Senate Bill 42 is expected to be used to reorganize the Georgia Public Defender Standards Council. Golick said lawmakers also will consider changes to the state’s anti-gang statute and increased penalties for teenagers found guilty of committing smash-and-grab thefts.

Ethics

Former House Speaker Glenn Richardson (R-Hiram) didn’t like ethics legislation. Thanks to his career flameout this fall, however, you can expect ethics to be high on the Legislature’s agenda. Already the new speaker, David Ralston (R-Blue Ridge), and the chairmen of the House judiciary and the House ethics committees have said they are committed to an ethics package passing this session. They can call it the “Clean up your” act. Ideas being considered include severe limits on how much lobbyists can spend on gifts, food and trips for legislators; permanent funding and greater powers for the State Ethics Commission; and expanding the Open Records Act to include the Legislature.

The moves follow a wild fall, in which the once-powerful Richardson announced in November that he had attempted suicide because he was depressed over his failed marriage. Weeks later, Richardson’s ex-wife went on television and said he’d had an affair with a lobbyist.

Richardson announced his resignation within days of the television broadcast.

Other

Sunday liquor sales: Opposition from the Religious Right, Gov. Sonny Perdue and a prominent Gwinnett County liquor store owner with strong pull in the Senate all but guarantee that legislation to allow Sunday beer, wine and liquor sales at grocery and convenience stores will be stalled again this year.

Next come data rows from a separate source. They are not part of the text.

DFT results

oxygen vacancy close to the interface between amorphous Al2O3 and (-201) β-Ga2O3, d = 4.4 Å from interface 2 into a-Al2O3, local coordination 3 × Al / HSE06 hybrid DFT (remark: one site in one model) / net magnetic moment (spin only) in charge state +2 0.00 μ_B / shortest distance between Al atoms on opposite sides of the vacancy, charge state +2 3.02 Å
O-vacancy defect with 2 added H near the interface of amorphous SiO2 on amorphous InGaZnO4, model 2, d_int = 1.7 Å (in a-SiO2, from interface #1) / HSE06 hybrid DFT (remark: one site in one model) / net magnetic moment (spin only) in charge state 0 0.00 μ_B
substrate-free 1L 2H-WS2 with one Te adatom / HSE06 hybrid DFT (remark: such sites, shapes and spins missed their lab check) / μ_spin, net, at charge +1 1 μ_B / nearest-neighbour Te–S distance in charge state +1 2.38 Å / Δz of Te above the outermost atomic plane (q = +1) 2.33 Å / Bader partial charge on the Te atom, cell charge +1 0.44 e / μ_spin, net, at charge 0 0.0 μ_B / nearest-neighbour Te–S distance in charge state 0 2.34 Å
V_O near the m-HfO2(001)/a-SiO2 interface, 5.9 Å into monoclinic HfO2 from interface 2, site bonded to 3 Hf / HSE06 hybrid DFT (remark: one site in one model) / net magnetic moment (spin only) in charge state -2 0.00 μ_B / shortest distance between Hf atoms on opposite sides of the vacancy, charge state -2 3.02 Å
an O vacancy near the interface of amorphous HfO2 on amorphous Al2O3, 4.2 Å into the amorphous Al2O3 from interface 2, at a site bonded to 3 Al / HSE06 hybrid DFT (remark: one site in one model) / net magnetic moment (spin only) in charge state 0 0.00 μ_B / shortest distance between Al atoms on opposite sides of the vacancy, charge state 0 2.70 Å
SH on Te's site in free-standing monolayer 2H-MoTe2 / HSE06 hybrid DFT (remark: the spin is unsure; may be a broken-symmetry spin state; such sites, shapes and spins missed their lab check) / μ_spin, net, at charge -1 2 μ_B / μ_spin, net, at charge -2 3 μ_B
Ga-site Ge with added H close to the a-Al2O3/a-InGa3Zn2O8 interface, d_int = 2.1 Å (in a-InGa3Zn2O8, from interface #1) / HSE06 hybrid DFT (remark: one site in one model) / net magnetic moment (spin only) in charge state +2 0.00 μ_B
substitutional Sn on the Hf site in freestanding 1T-HfS2 monolayer / HSE06 hybrid DFT (remark: such sites, shapes and spins missed their lab check) / μ_spin, net, at charge -1 1 μ_B / nearest-neighbour Sn–S distance in charge state -1 2.62 Å / Bader partial charge on the Sn atom, cell charge -1 1.53 e / μ_spin, net, at charge -2 0.0 μ_B / nearest-neighbour Sn–S distance in charge state -2 2.71 Å / Bader partial charge on the Sn atom, cell charge -2 1.24 e
an extra Al atom in amorphous MgAl2O4, charge 0, mean over cells / r2SCAN meta-GGA (remark: a learned potential made the glass) / total spin moment at the initial state (IS) of the hop 1 μ_B / distance from Al to its nearest atom at the start of migration 1.81 Å / glass strain energy at the initial minimum of the migration path 5.25 eV
N dangling bond (backed by three Ga) with O in place of the N near the interface of Si3N4 on the polar faces of GaN, interface 2 (Si3N4 on N-polar GaN(000-1)), 1.0 Å into the GaN / HSE06 hybrid DFT (remark: one site in one model) / net magnetic moment (spin only) in charge state 0 0.00 μ_B / nearest-neighbor distance of the O atom, to Ga, charge state 0 1.883 Å / q_IAO(O), charge state 0 -0.74 e
extra In atom in amorphous hydrogenated SiC (SiC:H) containing 42% H, defect charge 0, ensemble average over cells / r2SCAN meta-GGA (remark: the glass is a bond-switching model) / total spin moment at the initial state (IS) of the hop 1 μ_B / distance from In to its nearest atom at the start of migration 2.28 Å / glass strain energy at the initial minimum of the migration path 1.03 eV
interstitial H defect in the near-interface region of a HfO2/SiO2/Si0.75Ge0.25(001) stack with the Si0.75Ge0.25 strained to match Si, 1.0 Å into the Si0.75Ge0.25 from interface 1, the upper (001) face of Si0.75Ge0.25 against SiO2, bonded to 2 Si at charge +1, bonded to 1 Si at charge -1 / HSE06 hybrid DFT (remark: one site in one model) / net magnetic moment (spin only) in charge state 0 1 μ_B / nearest-neighbor distance of the H atom, to Si, charge state 0 1.545 Å / q_IAO(H), charge state 0 -0.18 e / maximum on-site spin moment from Hirshfeld partitioning, on Si, charge state 0 0.31 μ_B
O vacancy near the amorphous HfO2/amorphous In3GaZn2O8 interface, d = 3.4 Å from interface 1 into a-HfO2, local coordination 3 × Hf / HSE06 hybrid DFT (remark: one site in one model) / net magnetic moment (spin only) in charge state +1 1 μ_B / shortest distance between Hf atoms on opposite sides of the vacancy, charge state +1 3.25 Å / maximum on-site spin moment from Hirshfeld partitioning, on Hf, charge state +1 0.30 μ_B
missing germanium atom near the interface of pseudomorphic Si0.75Ge0.25 on Si(001), 3.4 Å from interface 1 on the Si0.75Ge0.25 side, at a site with 2 Ge and 2 Si nearest neighbours / HSE06 hybrid DFT (remark: one site in one model) / net magnetic moment (spin only) in charge state -1 1 μ_B / minimum Si-Ge distance across the vacancy (q = -1) 2.86 Å / maximum on-site spin moment from Hirshfeld partitioning, on Ge, charge state -1 0.40 μ_B
free-standing monolayer h-BN with a single N vacancy, in a periodic sheet of 71 atoms / r²SCAN+rVV10 / total magnetic moment μ_tot (spin contribution) 1 μ_B / radius of the widest straight channel through the sheet (to the nuclei) 1.39 Å / out-of-plane buckling 0.51 Å / largest displacement of an atom as the defect relaxes 0.36 Å
O vacancy with added H near the amorphous Al2O3/amorphous InGaZn4O7 interface, d_int = 6.4 Å (in a-InGaZn4O7, from interface #1) / HSE06 hybrid DFT (remark: one site in one model; the passivant doesn't stay bonded at the defect) / net magnetic moment (spin only) in charge state +3 0.00 μ_B / nearest-neighbor distance of the H atom, to O, charge state +3 0.969 Å / q_IAO(H), charge state +3 0.38 e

Banking: Legislators also aren’t likely to consider any major revisions of the state’s banking laws or regulatory system, even though the state led the nation in bank failures last year.

• Industry experts say Georgia lawmakers may step aside while most of the financial reform efforts are focused in Washington, D.C., for now. Georgia’s lawmakers won’t be completely silent this year on the financial industry, some predicted. Bankers want to see a change in state law that would allow them to renew large loans that are now barred if past losses have eroded their capital beyond certain limits.

Guns: Legislation allowing Georgians to carry guns in more places will again be debated. One bill would eliminate almost all of Georgia’s public assembly restrictions for places such as churches and college campuses.

• Exceptions would keep guns out of courthouses, prisons and other facilities that house criminals.

In 2008, lawmakers approved a law change that allows Georgians who have the proper permits to carry guns in state parks, on mass transit and in restaurants where alcohol is served.